Selected Exhibitions
2024
— Cosmoscow 2024 International Contemporary Art Fair, Moscow
Traces of Life, solo exhibition, Saint Petersburg
Open in 100 Years, HSE Art and Design School, Moscow
— ART&CLAY, Manner-matter, Moscow
2023
1000 VASES, GALERIE JOSEPH, Paris
2021
— Win-win, Winzavod Center for Contemporary Art, Moscow
Contemporary Ceramics, Artplay, Moscow
I create ceramic objects that are born on the border between sleep and wakefulness, in the twilight of consciousness — where logic no longer functions, and images surface on their own: abandoned labyrinth-castles where there is nowhere to hide, half-ruined houses where colonnades recede into the distance and grow ever narrower, self-enclosed forms, stone plants, clusters of nocturnal energy and thoughts. These states are elusive, but in clay I try to give them weight, density, an almost bodily presence.
Fear, loneliness, the unknown, weightlessness, uncontrollable growth, being stuck — these images cannot be expressed in words; they are forms, masses, voids within.

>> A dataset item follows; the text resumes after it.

A fitted model's guesses for materials that may not exist (not first-principles results):

When CuFe$_{6}$Ga$_{6}$ in R-3m is calculated with ML-DFT (r2SCAN), the cohesive energy is 3.8 eV atom⁻¹. When Na$_{3}$GeTeSe$_{2}$ in P2$_{1}$/c is calculated with ML-r2SCAN+rVV10, the cohesive energy is 3.1 eV atom⁻¹. We ran ML-r2SCAN+rVV10 on C20H24In2N2O8 in P-1 and found that its cohesive energy is 4.9 eV atom⁻¹. When ZnNbN$_{2}$ in R-3m is calculated with ML-DFT (r2SCAN), the cohesive energy is 5.0 eV atom⁻¹. When Ca$_{3}$Mn$_{5}$Co$_{24}$Si$_{9}$Au$_{3}$ in P31m is calculated with ML-DFT (r2SCAN), the cohesive energy is 4.6 eV atom⁻¹. When Sc$_{2}$GeI$_{2}$ in R-3m is calculated with ML-DFT (r2SCAN), the cohesive energy is 4.2 eV atom⁻¹. When Ti$_{2}$CSb$_{2}$ in P-3m1 is calculated with ML-DFT (r2SCAN), the cohesive energy is 5.1 eV atom⁻¹. When K$_{5}$FeSnF$_{10}$ in P6$_{3}$mc is calculated with ML-DFT (r2SCAN), the cohesive energy is 4.1 eV atom⁻¹. We ran ML-DFT (r2SCAN) on Ni$_{6}$GaTe$_{2}$ in Cmmm and found that its cohesive energy is 4.1 eV atom⁻¹. We ran ML-DFT (r2SCAN) on Sc$_{2}$CrRh$_{9}$ in P4/mmm and found that its cohesive energy is 5.5 eV atom⁻¹. When K$_{5}$LiCa$_{3}$Ge$_{6}$Sb$_{12}$ in P-62m is calculated with ML-DFT (r2SCAN), the cohesive energy is 2.9 eV atom⁻¹. When Zn$_{8}$As$_{2}$Te$_{5}$ in P2$_{1}$/c is calculated with ML-DFT (r2SCAN), the cohesive energy is 2.3 eV atom⁻¹. We ran ML-DFT (r2SCAN) on La$_{3}$ZrGaGe$_{2}$Sb in P-3m1 and found that its cohesive energy is 4.8 eV atom⁻¹. We ran ML-DFT (r2SCAN) on Sc$_{2}$RhAl in Fm-3m and found that its cohesive energy is 5.0 eV atom⁻¹. When Ti$_{2}$Ir$_{5}$Pt in Pbam is calculated with ML-DFT (r2SCAN), the cohesive energy is 7.2 eV atom⁻¹. When ZnIr$_{5}$ in Imm2 is calculated with ML-DFT (r2SCAN), the cohesive energy is 6.2 eV atom⁻¹. We ran ML-DFT (r2SCAN) on Sr$_{3}$Mg$_{7}$Zn$_{4}$ in C2/m and found that its cohesive energy is 1.8 eV atom⁻¹. When Zr$_{3}$Al$_{7}$GaNi$_{2}$ in R3 is calculated with ML-DFT (r2SCAN), the cohesive energy is 4.7 eV atom⁻¹. We ran ML-r2SCAN+rVV10 on Ba$_{3}$Ga$_{2}$Se$_{7}$ in C2/c and found that its cohesive energy is 4.1 eV atom⁻¹. We ran ML-r2SCAN+rVV10 on Pa$_{8}$BeZn$_{3}$Cl$_{4}$ in R3m and found that its cohesive energy is 4.9 eV atom⁻¹. We ran ML-DFT (r2SCAN) on Ga$_{3}$Al$_{2}$Mo$_{3}$ in Immm and found that its cohesive energy is 4.2 eV atom⁻¹. We ran ML-DFT (r2SCAN) on NaY(CN$_{2}$)$_{2}$ in Pbcn and found that its cohesive energy is 5.8 eV atom⁻¹. When ordered Ta$_{0.5}$Nb$_{0.5}$Mn$_{2}$N$_{3}$ in P-1 is calculated with ML-DFT (r2SCAN), the cohesive energy is 5.5 eV atom⁻¹. We ran ML-DFT (r2SCAN) on ReIrCo$_{3}$ in P4/mmm and found that its cohesive energy is 5.7 eV atom⁻¹. We ran ML-DFT (r2SCAN) on Sr$_{3}$ScTi$_{2}$IO$_{12}$ in P312 and found that its cohesive energy is 5.6 eV atom⁻¹. When ScTe (scandium monotelluride) in Fm-3m is calculated with ML-r2SCAN+rVV10, the cohesive energy is 4.6 eV atom⁻¹. When LuTaFe$_{2}$ in Fm-3m is calculated with ML-DFT (r2SCAN), the cohesive energy is 5.3 eV atom⁻¹. When InAs3N6 in I-42d is calculated with ML-DFT (r2SCAN), the cohesive energy is 3.7 eV atom⁻¹. We ran ML-DFT (r2SCAN) on Tl$_{2}$Gd$_{2}$TiO$_{6}$ in C2/m and found that its cohesive energy is 5.9 eV atom⁻¹. We ran ML-DFT (r2SCAN) on ScGa4Ni2Pd9 in P-42m and found that its cohesive energy is 4.4 eV atom⁻¹. We ran ML-DFT (r2SCAN) on Cu$_{4}$Cd$_{9}$In$_{3}$ in I4/mmm and found that its cohesive energy is 2.1 eV atom⁻¹. When C$_{11}$H$_{14}$GaNO$_{2}$ in P-1 is calculated with ML-r2SCAN+rVV10, the cohesive energy is 4.8 eV atom⁻¹.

What interests me is not simply fantasy, but precisely the moment of transition between sleep and wakefulness, when consciousness begins to weaken and images rise to the surface whose nature I do not fully understand. It is the unconscious, like the memory of the body or its tension, yet the meaning of these images remains unclear. Images that are difficult to interpret and seem to come from something deep, and therefore mysterious. I sculpt by hand, using almost no tools, so that the form retains its inner tremor, vibration, imperfection, the feeling of dampness and haze. In dreams, words are not needed; everything there is built on sensations.
My objects are frozen fragments of a nocturnal dialogue. It is unfinished: meaning hangs in the air, the answer has not been found — but that is not so important; what matters is the process of the conversation itself. I try to hear myself through another voice. In ceramics, I do not create meaning — I create a field where that meaning can reveal itself.